Now it's out, thanks mainly to Seattle Citizens Against the Tunnel (SCAT), an anti-tunnel group who spread the document and appendices through e-mail and a news conference Monday.
But the June 23 draft document has been available to anybody who types the right keywords into Google. This writer, having recently been turned down by DOT, tried Googling "WSDOT initial finance plan" shortly after SCAT's announcement, curious about whether any special derring-do caused the leak. Turns out, a cached version of the main 49-page document , from a state FTP site, is right here.
All the numbers in the plan are identical or nearly identical to what was already in the public domain, through news interviews, the environmental impact statement, DOT fliers, and especially the January 2010 tolling study. Part of the package is an application by DOT to gain permission to toll from the Federal Highway Administration, which is contributing to the project.
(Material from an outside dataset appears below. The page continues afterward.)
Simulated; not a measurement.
{"property": "segregation of a dopant, solute or vacancy to a planar fault", "host": "Cu", "host_structure": "fcc", "fault": "intrinsic stacking fault on (1 1 1)", "guest": "Ag on a site of Cu", "series": ["Guests on sites of Cu at the intrinsic stacking fault on (1 1 1) in fcc Cu"], "definition": "A segregation energy is that of the cell with the guest at a site, less that with it at the reference, 11.4 Å from the fault's middle. A negative one means that the fault binds the guest.", "method": "r²SCAN, with plane waves and PAW, in a fixed periodic cell of 132 sites, in which the faults lie 23 Å apart and the guest 8.8 Å from its images. The learned potential PET-MAD, which knows no charge, relaxed 15 starts, with the guest or its neighbours pushed off each site. r²SCAN relaxed every atom, from each ideal site, keeping each start's symmetry. The plane waves faded out smoothly about a cutoff of 450 eV, with Gaussian smearing of 0.2 eV, and energies are taken to zero width. It was relaxed on 4×4×1 k-points, and its energy is on 7×7×2. The DFT code's search for lower electronic states ran on each final structure, on the coarser mesh, and included magnetic ones. PBEsol and RPBE repeated the main sites as single points on r²SCAN's structures, at 360 and 360 eV. The structures were scaled by 0.997 for PBEsol and 1.027 for RPBE, which brings the pure host to that functional's own volume. There is no spin–orbit coupling, and no vibration or temperature. Neighbours are listed out to 3.08 Å, or to 1.22 times the nearest one's distance if that is more.", "known_errors": "No segregation energy has been checked directly. The changes that they imply in an intrinsic fault's energy missed their check against four measured alloys of Cu and Ag, with 5 to 10% of solute: all fell, as measured, but the median error was 75% (8 mJ/m²), and the three of Cu fell too far. Wider or longer cells, or denser k-meshes, moved the energies of ten substitutional solutes in nonmagnetic elemental metals by 0.005 eV (5%) on average, and at most by 0.02. Larger cells weren't tried in compounds. A search with three times the starts and no symmetry changed one of 13 cases drawn at random, none of them an interstitial, by over 0.01 eV. That was Ni in TiN, by 0.06, which can leave its site in several directions. A metal's expansion is an estimate, corrected by the finer mesh's stress and a guessed stiffness, and can differ by 0.05 Å from its relaxed structure's.", "segregation_energy_on_the_site_nearest_the_fault's_middle_eV": {"r2SCAN": -0.016, "PBEsol": -0.015, "RPBE": -0.013}, "agreement": "The methods agree on the sign. They span 0.003, or 20% of their mean size.", "sites": [{"height_ang": -1.04, "segregation_energy_eV": {"r2SCAN": -0.016, "PBEsol": -0.015, "RPBE": -0.013}, "r2SCAN": {"without_the_guest": {"stacking": "hexagonal", "neighbours_ang": "9 Cu at 2.529, 3 Cu at 2.535", "bader_charge_e": 0.0}, "neighbours_ang": "6 Cu at 2.585, 3 Cu at 2.598, 3 Cu at 2.603", "move_off_the_site_ang": 0.0, "bader_charge_e": -0.17, "segregation_on_the_coarser_mesh_eV": -0.015}}, {"height_ang": -3.1, "segregation_energy_eV": {"r2SCAN": -0.004, "PBEsol": -0.003, "RPBE": -0.003}, "r2SCAN": {"without_the_guest": {"stacking": "cubic", "neighbours_ang": "12 Cu at 2.528", "bader_charge_e": 0.0}, "neighbours_ang": "6 Cu at 2.584, 6 Cu at 2.596", "move_off_the_site_ang": 0.0, "bader_charge_e": -0.17, "segregation_on_the_coarser_mesh_eV": -0.003}}, {"height_ang": -5.17, "segregation_energy_eV": {"r2SCAN": 0.0}, "r2SCAN": {"without_the_guest": {"stacking": "cubic", "neighbours_ang": "12 Cu at 2.528", "bader_charge_e": 0.0}, "neighbours_ang": "6 Cu at 2.584, 6 Cu at 2.596", "move_off_the_site_ang": 0.0, "bader_charge_e": -0.17, "segregation_on_the_coarser_mesh_eV": 0.001}}, {"height_ang": -9.3, "segregation_energy_eV": {"r2SCAN": 0.0}, "r2SCAN": {"without_the_guest": {"stacking": "cubic", "neighbours_ang": "12 Cu at 2.528", "bader_charge_e": 0.0}, "neighbours_ang": "6 Cu at 2.584, 6 Cu at 2.596", "move_off_the_site_ang": 0.0, "bader_charge_e": -0.17, "segregation_on_the_coarser_mesh_eV": 0.0}}, {"height_ang": 11.36, "role": "the reference", "stands_at_eV": 0.0, "r2SCAN": {"without_the_guest": {"stacking": "cubic", "neighbours_ang": "12 Cu at 2.528", "bader_charge_e": 0.0}, "neighbours_ang": "6 Cu at 2.584, 6 Cu at 2.596", "move_off_the_site_ang": 0.0, "bader_charge_e": -0.17}}], "change_in_the_fault's_energy_for_each_percent_of_those_sites_mJ_per_m2": {"about": "It's an estimate for dilute guests spread at random, with no segregation. One part sums the energies on the 6 atomic planes of Cu nearest the fault, and is uncertain by about 0.9, from the reference alone. The other is from the fault's own stress, as each per cent changes the lattice by +0.182%, taken as alike along all axes.", "r2SCAN": -0.6, "its_parts": {"from_the_sites": -1.2, "from_the_lattice": 0.6}}, "relaxation_volume_at_the_reference_from_the_cell's_pressure_r2SCAN_ang3": 6.3, "clean_fault_r2SCAN": {"energy_mJ_per_m2": 50.4, "expansion_along_the_normal_ang": 0.01, "volume_for_each_site_ang3": 11.43}, "perfect_crystal_r2SCAN": {"space_group": "Fm-3m (225)", "unstrained_cell_to_which_the_indices_refer": {"a_ang": 3.576, "b_ang": 3.576, "c_ang": 3.576, "alpha": 90.0, "beta": 90.0, "gamma": 90.0}, "bulk_modulus_at_fixed_shape_and_sites_GPa": 162}, "structures_r2SCAN": {"about": "The atoms are those nearest the guest, in Å from it, with z along the fault's normal.", "cell_ang": [[7.585, -4.379, 0.0], [0.0, 8.759, 0.0], [0.0, 0.0, 22.719]], "at_a_height_of_-1.04_ang": ["Ag 0.000 0.000 0.000", "Cu 1.299 2.235 0.004", "Cu 2.585 0.007 0.004", "Cu -1.286 -2.242 0.004", "Cu 1.286 -2.242 0.004", "Cu -2.585 0.007 0.004", "Cu -1.299 2.235 0.004", "Cu 1.295 0.747 -2.125", "Cu 0.000 -1.495 -2.125", "Cu -1.295 0.747 -2.125", "Cu 1.292 0.746 2.133", "Cu 0.000 -1.492 2.133", "Cu -1.292 0.746 2.133", "Cu -2.519 -1.454 -2.068", "Cu 2.519 -1.454 -2.068", "Cu 0.000 2.908 -2.068", "Cu -2.521 -1.455 2.083", "Cu 2.521 -1.455 2.083", "Cu 0.000 2.911 2.083", "Cu 0.000 0.000 4.166", "Cu -3.786 -2.186 0.005", "Cu 0.000 4.372 0.005", "Cu 3.786 -2.186 0.005", "Cu 1.262 -3.663 -2.075", "Cu -2.541 2.925 -2.075", "Cu 1.264 -3.661 2.090", "Cu -2.538 2.925 2.090", "Cu -1.265 -0.731 -4.153", "Cu 0.000 1.461 -4.153", "Cu 1.265 -0.731 -4.153"], "at_the_reference": ["Ag 0.000 0.000 0.000", "Cu 1.292 2.238 0.000", "Cu 2.584 0.000 0.000", "Cu -1.292 -2.238 0.000", "Cu 1.292 -2.238 0.000", "Cu -2.584 0.000 0.000", "Cu -1.292 2.238 0.000", "Cu 1.294 0.747 -2.123", "Cu -1.294 -0.747 2.123", "Cu 1.294 -0.747 2.123", "Cu 0.000 -1.495 -2.123", "Cu 0.000 1.495 2.123", "Cu -1.294 0.747 -2.123", "Cu 2.521 1.455 2.069", "Cu -2.521 -1.455 -2.069", "Cu 0.000 -2.911 2.069", "Cu 2.521 -1.455 -2.069", "Cu -2.521 1.455 2.069", "Cu 0.000 2.911 -2.069", "Cu 3.793 2.190 0.000", "Cu 0.000 4.379 0.000", "Cu 3.793 -2.190 0.000", "Cu 2.540 -2.925 2.076", "Cu 1.263 -3.662 -2.076", "Cu -1.263 3.662 2.076", "Cu -2.540 2.925 -2.076", "Cu 1.265 0.731 4.153", "Cu -1.265 -0.731 -4.153", "Cu 0.000 -1.461 4.153", "Cu 1.265 -0.731 -4.153"]}, "run_times": ["r²SCAN relaxation of the perfect crystal, in the DFT code (1 atoms): 12 s on 8 vCPUs (AMD EPYC).", "r²SCAN relaxation of a fault, with single points of it and of the perfect crystal, in the DFT code (11 atoms): 221 s on 16 vCPUs (AMD EPYC).", "a search of a guest's sites and forms on the learned potential PET-MAD (132 atoms): 52 s on 16 vCPUs (Intel Xeon).", "r²SCAN runs of the wide cell without a guest, in the DFT code, 2 runs (132 atoms): 42 to 160 s each on 16 vCPUs (AMD EPYC).", "r²SCAN relaxation and single point of a guest at one site, in the DFT code, 5 runs (132 atoms): 773 to 1,081 s each on 16 vCPUs (AMD EPYC).", "PBEsol search for the perfect crystal's volume, in the DFT code (1 atoms): 4 s on 8 vCPUs (AMD EPYC).", "PBEsol single points on r²SCAN's structures, in the DFT code, 3 runs (132 atoms): 213 to 637 s each on 16 vCPUs (AMD EPYC).", "RPBE search for the perfect crystal's volume, in the DFT code (1 atoms): 6 s on 8 vCPUs (AMD EPYC).", "RPBE single points on r²SCAN's structures, in the DFT code, 3 runs (132 atoms): 252 to 429 s each on 16 vCPUs (AMD EPYC)."]}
the resistance rise.", "fOhm_m2_on_every_other_k_point": {"r²SCAN": 0.062, "PBEsol": 0.053, "LAK": 0.069}}, "the_boundary": {"about": "In r²SCAN, against the perfect crystal with as many atoms. An atom is disturbed if its dozen or so nearest neighbours lie, as a root mean square, over 0.27 Å from their places on either side. Those counts, the distances and the holes are of the host's atoms alone. A guest's neighbours reach to 1.25 times its shortest bond to another element, allowing for the atoms' sizes.", "guests": [{"height_over_the_boundary's_plane_A": -1.9, "neighbours_A": [["Mo", 2.04], ["Mo", 2.07], ["Mo", 2.09], ["Mo", 2.11], ["Mo", 2.13]], "Voronoi_volume_A3": 11.5, "Bader_charge_e": -1.45}], "the_guest_in_the_bulk": {"sort": "an added atom", "neighbours_A": [["Mo", 1.94], ["Mo", 1.94], ["Mo", 2.18], ["Mo", 2.18], ["Mo", 2.18], ["Mo", 2.18]], "Voronoi_volume_A3": 9.2, "Bader_charge_e": -1.55}, "farthest_that_a_host_atom_moved_A": 0.7, "with_the_guests": {"repeat's_area_A2": 148.9, "excess_volume_A3_per_A2": 0.27, "disturbed_atoms_per_nm2": 33.6, "thickness_of_their_layer_A": 7.4, "change_in_pairs_within_3.8_A_per_nm2": {"Mo–Mo": -9.4}, "shortest_distances_A": {"Mo–Mo": {"here": 2.39, "in_the_bulk": 2.73}}, "roomiest_hole's_distance_to_its_atoms_A": {"here": 2.24, "in_the_bulk": 1.76}}, "clean": {"repeat's_area_A2": 148.9, "excess_volume_A3_per_A2": 0.23, "disturbed_atoms_per_nm2": 31.6, "thickness_of_their_layer_A": 5.2, "change_in_pairs_within_3.8_A_per_nm2": {"Mo–Mo": -7.4}, "shortest_distances_A": {"Mo–Mo": {"here": 2.39, "in_the_bulk": 2.73}}, "roomiest_hole's_distance_to_its_atoms_A": {"here": 2.23, "in_the_bulk": 1.76}}}, "structure": {"repeat_in_the_plane_A": [[9.4523, 0.0, 0.0], [-3.1508, 15.7539, 0.0]], "lower_crystal": {"fills_the_heights_below_A": -0.158, "vectors_A": [[-3.1508, 0.0, 0.0], [0.0, -15.7539, 0.0], [1.5754, -2.2055, 0.3151]], "atoms_A": [["Mo", 4.726, 7.877, 0.0]]}, "atoms_between_A": [["Mo", 4.726, 7.881, -0.006], ["Mo", -1.575, 7.877, 0.0], ["Mo", 1.576, 7.873, 0.006], ["Mo", 6.327, 5.679, 0.293], ["Mo", 3.177, 5.68, 0.293], ["Mo", 0.029, 5.668, 0.308], ["Mo", 4.758, 3.476, 0.595], ["Mo", 7.914, 3.474, 0.598], ["Mo", 1.61, 3.467, 0.6], ["Mo", 3.17, 1.257, 0.911], ["Mo", 6.311, 1.265, 0.912], ["Mo", 0.018, 1.25, 0.926], ["Mo", -1.594, 14.804, 1.266], ["Mo", 4.695, 14.807, 1.279], ["Mo", 1.566, 14.811, 1.285], ["Mo", 6.258, 12.621, 1.598], ["Mo", -0.038, 12.611, 1.598], ["Mo", 3.105, 12.605, 1.615], ["Mo", -1.617, 10.395, 1.901], ["Mo", 4.687, 10.408, 1.912], ["Mo", 1.54, 10.391, 1.921], ["Mo", 0.009, 8.172, 2.209], ["Mo", 6.292, 8.178, 2.212], ["Mo", 3.157, 8.174, 2.224], ["Mo", 7.921, 5.984, 2.522], ["Mo", 4.762, 5.996, 2.529], ["Mo", 1.616, 5.967, 2.537], ["Mo", 6.364, 3.829, 2.78], ["Mo", 3.211, 3.816, 2.781], ["Mo", 0.064, 3.783, 2.819], ["Mo", 7.886, 1.589, 3.047], ["Mo", 4.757, 1.578, 3.076], ["Mo", 1.614, 1.573, 3.078], ["Mo", -0.031, 15.103, 3.498], ["Mo", 6.221, 15.099, 3.512], ["Mo", 3.07, 15.125, 3.548], ["Mo", -1.647, 12.926, 3.8], ["Mo", 4.605, 12.949, 3.815], ["Mo", 1.484, 12.962, 3.843], ["Mo", -0.074, 10.73, 4.068], ["Mo", 6.217, 10.744, 4.081], ["Mo", 3.077, 10.695, 4.099], ["Mo", -1.596, 8.469, 4.356], ["Mo", 1.621, 8.432, 4.415], ["Mo", 4.717, 8.486, 4.442], ["Mo", 6.396, 6.253, 4.783], ["Mo", 3.242, 6.272, 4.792], ["Mo", 0.088, 6.236, 4.812], ["Mo", 4.875, 4.124, 5.007], ["Mo", 8.029, 4.102, 5.019], ["Mo", 1.714, 4.075, 5.03], ["Mo", 6.403, 1.92, 5.124], ["Mo", 3.297, 1.923, 5.149], ["Mo", 0.092, 1.765, 5.19], ["N", 6.001, 15.454, 5.555], ["Mo", -1.415, 15.414, 5.681], ["Mo", 6.093, 13.413, 6.083], ["Mo", 2.909, 13.159, 6.102], ["Mo", -0.204, 13.17, 6.166], ["Mo", 1.42, 10.976, 6.215], ["Mo", -1.782, 11.056, 6.229], ["Mo", 4.588, 11.113, 6.231], ["Mo", -0.078, 8.765, 6.338], ["Mo", 1.289, 15.476, 6.421], ["Mo", 4.138, 15.443, 6.456], ["Mo", 6.28, 8.735, 6.483], ["Mo", 3.206, 8.739, 6.667], ["Mo", 4.974, 6.547, 7.133], ["Mo", -1.31, 6.572, 7.196], ["Mo", 3.49, 4.289, 7.235], ["Mo", 1.828, 6.375, 7.248], ["Mo", 0.311, 4.171, 7.259], ["Mo", 2.014, 1.922, 7.27], ["Mo", 8.169, 1.976, 7.282], ["Mo", 6.667, 4.405, 7.286], ["Mo", 5.177, 2.121, 7.302], ["Mo", 1.131, 8.813, 8.405], ["Mo", -1.562, 9.494, 8.441], ["Mo", 2.683, 11.081, 8.47], ["Mo", 6.805, 12.433, 8.473], ["Mo", 5.258, 10.187, 8.474], ["Mo", 0.001, 11.697, 8.523], ["Mo", 4.231, 13.261, 8.531], ["Mo", 1.55, 13.944, 8.605], ["Mo", -1.093, 14.713, 8.634], ["Mo", 5.724, 15.443, 8.905], ["Mo", 6.198, 0.381, 9.051], ["Mo", 3.507, 1.067, 9.247], ["Mo", 0.771, 1.941, 9.42], ["Mo", 7.599, 2.759, 9.513], ["Mo", 2.336, 4.131, 9.561], ["Mo", 4.981, 3.414, 9.588], ["Mo", -0.275, 4.95, 9.668], ["Mo", 3.967, 6.316, 9.713], ["Mo", 6.546, 5.64, 9.72], ["Mo", 1.421, 6.985, 10.125], ["Mo", -1.167, 7.747, 10.212], ["Mo", 5.661, 8.44, 10.244], ["Mo", 3.101, 9.235, 10.421], ["Mo", 0.469, 10.033, 10.602], ["Mo", -2.158, 10.748, 10.647], ["Mo", 4.678, 11.483, 10.695], ["Mo", 2.049, 12.239, 10.784], ["Mo", -0.603, 12.964, 10.818], ["Mo", 6.233, 13.69, 10.903], ["Mo", 3.588, 14.414, 11.026], ["Mo", 0.935, 15.123, 11.145], ["Mo", 1.45, 0.108, 11.284], ["Mo", 8.243, 0.84, 11.395], ["Mo", 5.605, 1.577, 11.508], ["Mo", 2.96, 2.312, 11.63], ["Mo", 0.332, 3.068, 11.741], ["Mo", 7.154, 3.811, 11.84], ["Mo", 4.519, 4.544, 11.888], ["Mo", 1.919, 5.256, 12.015], ["Mo", -0.715, 5.99, 12.147], ["Mo", 6.127, 6.722, 12.216], ["Mo", 3.536, 7.465, 12.344], ["Mo", 0.919, 8.203, 12.495], ["Mo", -1.706, 8.942, 12.588], ["Mo", 5.155, 9.678, 12.682], ["Mo", 2.552, 10.427, 12.79], ["Mo", -0.089, 11.177, 12.898], ["Mo", 6.735, 11.914, 12.977], ["Mo", 4.117, 12.637, 13.072], ["Mo", 1.475, 13.367, 13.169], ["Mo", -1.163, 14.106, 13.266], ["Mo", 5.655, 14.83, 13.374], ["Mo", 3.015, 15.558, 13.485], ["Mo", 3.533, 0.537, 13.596], ["Mo", 0.888, 1.268, 13.707], ["Mo", 7.704, 2.004, 13.815], ["Mo", 5.079, 2.74, 13.917], ["Mo", 2.459, 3.477, 14.02], ["Mo", -0.172, 4.214, 14.129], ["Mo", 6.648, 4.949, 14.231], ["Mo", 4.042, 5.684, 14.33], ["Mo", 1.427, 6.419, 14.45], ["Mo", -1.197, 7.154, 14.557], ["Mo", 5.641, 7.897, 14.664], ["Mo", 3.037, 8.636, 14.772], ["Mo", 0.416, 9.377, 14.881], ["Mo", 7.238, 10.114, 14.986], ["Mo", 4.623, 10.851, 15.087], ["Mo", 2.001, 11.589, 15.192], ["Mo", -0.63, 12.322, 15.293], ["Mo", 6.193, 13.055, 15.394], ["Mo", 3.561, 13.788, 15.496], ["Mo", 0.926, 14.518, 15.599], ["Mo", -1.71, 15.249, 15.708]], "upper_crystal": {"fills_the_heights_above_A": 15.76, "vectors_A": [[-9.4523, 0.0, 0.0], [3.1508, -15.7539, 0.0], [-2.6256, 0.7352, 0.105]], "atoms_A": [["Mo", 1.441, -0.505, 15.708]]}}, "run_times": ["relaxations of the guest in the boundary's holes, on the learned potential PET-MAD (296 atoms): 1,207 s on 32 vCPUs (AMD EPYC).", "r²SCAN relaxation of the boundary with its guest, in our DFT code (296 atoms): 1,338 s on 32 vCPUs (Intel Xeon).", "r²SCAN single points of the grains' perfect crystals, in our DFT code, 2 runs (1 atoms): 7 to 11 s each on one H200.", "r²SCAN relaxation of the clean boundary, in our DFT code (294 atoms): 13 s on one H200.", "relaxations of the guest in the perfect crystal's holes, on the learned potential PET-MAD (145 atoms): 68 s on 32 vCPUs (AMD EPYC).", "r²SCAN relaxation of the guest in the perfect crystal, in our DFT code, 2 runs (144 to 145 atoms): 19 to 27 s each on one H200.", "r²SCAN single point of the perfect supercell, in our DFT code, 2 runs (144 atoms): 8 to 79 s each on one H200.", "r²SCAN single point of the guest in the perfect crystal, in our DFT code (145 atoms): 93 s on one H200.", "PBEsol relaxation of the bulk, in our DFT code (1 atoms): 7 s on 16 vCPUs (AMD EPYC).", "PBEsol single point of the guest in the perfect crystal, in our DFT code (145 atoms): 67 s on one H200.", "PBEsol single point of the perfect supercell, in our DFT code (144 atoms): 38 s on one H200.", "RPBE relaxation of the bulk, in our DFT code (1 atoms): 9 s on 16 vCPUs (AMD EPYC).", "RPBE single point of the guest in the perfect crystal, in our DFT code (145 atoms): 68 s on one H200.", "RPBE single point of the perfect supercell, in our DFT code (144 atoms): 38 s on one H200.", "r²SCAN single point of the bicrystal with its guests, in our DFT code (296 atoms): 194 s on one H100.", "PBEsol single point of the bicrystal with its guests, in our DFT code (296 atoms): 94 s on one H100.", "PBEsol single points of the grains' perfect crystals, in our DFT code (1 atoms): 12 s on one H200.", "RPBE single point of the bicrystal with its guests, in our DFT code (296 atoms): 105 s on one H100.", "RPBE single points of the grains' perfect crystals, in our DFT code (1 atoms): 12 s on one H200.", "r²SCAN single point of the bicrystal, in our DFT code (294 atoms): 154 s on one H200.", "PBEsol single point of the bicrystal, in our DFT code (294 atoms): 83 s on one H200.", "RPBE single point of the bicrystal, in our DFT code (294 atoms): 97 s on one H100.", "r²SCAN transmission in our DFT code (437 atoms): 939 s on one H100.", "PBEsol transmission in our DFT code (437 atoms): 820 s on one H100.", "LAK transmission in our DFT code (437 atoms): 1,118 s on one H100.", "r²SCAN transmission in our DFT code (436 atoms): 521 s on one H200.", "PBEsol transmission in our DFT code (436 atoms): 451 s on one H200.", "LAK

Based on a quick look, here are highlights:
* The state suggests it can finance the tunnel even in the event DOT cannot raise a planned $400 million in toll-backed bonds. The following passage addresses what DOT considers a low-probablility scenario where the Legislature balks at tolling the tunnel:
However, if the authority to sell bonds paid by toll revenue is not granted, WSDOT will work with the legislature to find alternative sources of funding. Options may include a mix of the following: reducing or deferring other WSDOT projects within the state, alternative financing with private parties, perhaps pursuing other federal programs like the Transportation Infrastructure Finance and Innovation Act (TIFIA), revising use of other funding from Port or local sources, or perhaps using the capacity within WSDOT's federal program.
* The state says that recent analysis is honing in on peak toll rates of $3.50 to $4 per trip, in 2015 dollars. These are somewhat cheaper than the top-end price in the environmental-impact statement, peaking at $4 to $5. High tolls are expected to cause serious diversion and congestion on city streets. The state acknowledges they need to be lower.
* More tolling studies are planned through 2012. Toll-backed bonds would be sold in 2014, and the tunnel open to traffic in early 2016.
* There is not a detailed cash-flow spreadsheet, to show the finance payments over 25-30 years. That level of "investment grade" study is due later.
The $2 billion tunnel is the most disputed piece of a $3.1 billion program to replace the aging Alaskan Way Viaduct. Seattle city voters are mailing their ballots on Referendum 1, widely seen as an advisory vote to approve or reject a tunnel. A construction contract is already signed. Pro-tunnel government officials have said the work will continue regardless of the vote count.
The opposition Protect Seattle Now campaign, led by the Sierra Club and Real Change, hopes a "rejected" outcome will sway leaders to consider a combination of surface street, transit, and I-5 improvements, to reduce automobile dependence. The SCAT camp tends to favor a new or fixed elevated highway.
Last week, Highway 99 administrator Ron Paananen told reporters there is not much new in the financial plan, a comment that turns out to be largely true. Nonetheless, DOT withheld the draft document, saying it was part of a deliberative process.
Randy Everett, a major projects oversight manager for FHWA, said Monday the plan "will have the information showing we have the finances to build the project," and that it currently "is in the final stages of review."
When the day began, Protect Seattle Now declared it "Day 13 of the State's Cover Up of the Finance Plan for the Tolled Tunnel," while the Tacoma News Tribune said "WSDOT's secrecy undercuts its own tunnel plans."
Elizabeth Campbell, leader of SCAT, said she noticed the plan while doing online research for a paper on Highway 99 funding at the University of Washington, where she is a graduate student. "Aren't we all looking stupid?" she joked.